What the exercise asks>
Range to output from the entries below: the line containing "0.89 J/m2 |" through the line containing "tetragonal AlB₂N₃ [P-4m2], under". Set it down exactly, ends included, nothing else.

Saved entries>
((

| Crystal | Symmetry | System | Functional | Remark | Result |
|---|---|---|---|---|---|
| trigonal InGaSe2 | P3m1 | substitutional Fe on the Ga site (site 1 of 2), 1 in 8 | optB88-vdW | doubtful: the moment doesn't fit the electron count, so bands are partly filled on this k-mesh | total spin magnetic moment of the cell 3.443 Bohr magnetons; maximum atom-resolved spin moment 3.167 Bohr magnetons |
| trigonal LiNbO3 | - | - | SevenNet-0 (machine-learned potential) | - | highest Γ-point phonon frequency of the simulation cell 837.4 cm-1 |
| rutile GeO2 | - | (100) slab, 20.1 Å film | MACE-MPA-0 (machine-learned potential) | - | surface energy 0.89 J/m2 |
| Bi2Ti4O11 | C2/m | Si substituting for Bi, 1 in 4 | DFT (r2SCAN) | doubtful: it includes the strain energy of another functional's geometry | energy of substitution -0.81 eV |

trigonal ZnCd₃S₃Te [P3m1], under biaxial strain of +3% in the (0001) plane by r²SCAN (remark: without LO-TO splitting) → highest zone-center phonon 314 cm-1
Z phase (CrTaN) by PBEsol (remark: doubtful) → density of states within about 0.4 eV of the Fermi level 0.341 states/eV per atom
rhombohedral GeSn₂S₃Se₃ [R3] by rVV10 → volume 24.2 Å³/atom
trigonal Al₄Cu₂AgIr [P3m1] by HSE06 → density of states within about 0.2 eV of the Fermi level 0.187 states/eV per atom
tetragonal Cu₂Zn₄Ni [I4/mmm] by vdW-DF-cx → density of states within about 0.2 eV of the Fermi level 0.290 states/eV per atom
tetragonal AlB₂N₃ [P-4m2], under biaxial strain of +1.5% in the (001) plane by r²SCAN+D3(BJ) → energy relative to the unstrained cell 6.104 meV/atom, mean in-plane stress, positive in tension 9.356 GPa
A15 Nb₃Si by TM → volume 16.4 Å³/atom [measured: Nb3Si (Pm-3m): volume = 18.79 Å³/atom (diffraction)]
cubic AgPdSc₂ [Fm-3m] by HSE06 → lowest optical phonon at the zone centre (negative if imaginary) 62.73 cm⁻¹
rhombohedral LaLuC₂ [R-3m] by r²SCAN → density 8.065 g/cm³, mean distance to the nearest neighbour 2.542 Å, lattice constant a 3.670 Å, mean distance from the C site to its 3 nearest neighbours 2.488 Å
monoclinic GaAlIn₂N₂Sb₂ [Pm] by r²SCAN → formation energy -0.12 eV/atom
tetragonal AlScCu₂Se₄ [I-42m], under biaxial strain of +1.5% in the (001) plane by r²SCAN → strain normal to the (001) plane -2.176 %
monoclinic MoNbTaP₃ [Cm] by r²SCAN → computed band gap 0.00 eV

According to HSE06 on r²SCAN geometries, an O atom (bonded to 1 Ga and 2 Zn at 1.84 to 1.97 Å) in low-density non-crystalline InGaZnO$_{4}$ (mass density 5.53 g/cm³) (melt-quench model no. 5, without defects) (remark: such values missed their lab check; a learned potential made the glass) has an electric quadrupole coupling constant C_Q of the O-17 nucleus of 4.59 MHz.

))

Result for this task>
| rutile GeO2 | - | (100) slab, 20.1 Å film | MACE-MPA-0 (machine-learned potential) | - | surface energy 0.89 J/m2 |
| Bi2Ti4O11 | C2/m | Si substituting for Bi, 1 in 4 | DFT (r2SCAN) | doubtful: it includes the strain energy of another functional's geometry | energy of substitution -0.81 eV |

trigonal ZnCd₃S₃Te [P3m1], under biaxial strain of +3% in the (0001) plane by r²SCAN (remark: without LO-TO splitting) → highest zone-center phonon 314 cm-1
Z phase (CrTaN) by PBEsol (remark: doubtful) → density of states within about 0.4 eV of the Fermi level 0.341 states/eV per atom
rhombohedral GeSn₂S₃Se₃ [R3] by rVV10 → volume 24.2 Å³/atom
trigonal Al₄Cu₂AgIr [P3m1] by HSE06 → density of states within about 0.2 eV of the Fermi level 0.187 states/eV per atom
tetragonal Cu₂Zn₄Ni [I4/mmm] by vdW-DF-cx → density of states within about 0.2 eV of the Fermi level 0.290 states/eV per atom
tetragonal AlB₂N₃ [P-4m2], under biaxial strain of +1.5% in the (001) plane by r²SCAN+D3(BJ) → energy relative to the unstrained cell 6.104 meV/atom, mean in-plane stress, positive in tension 9.356 GPa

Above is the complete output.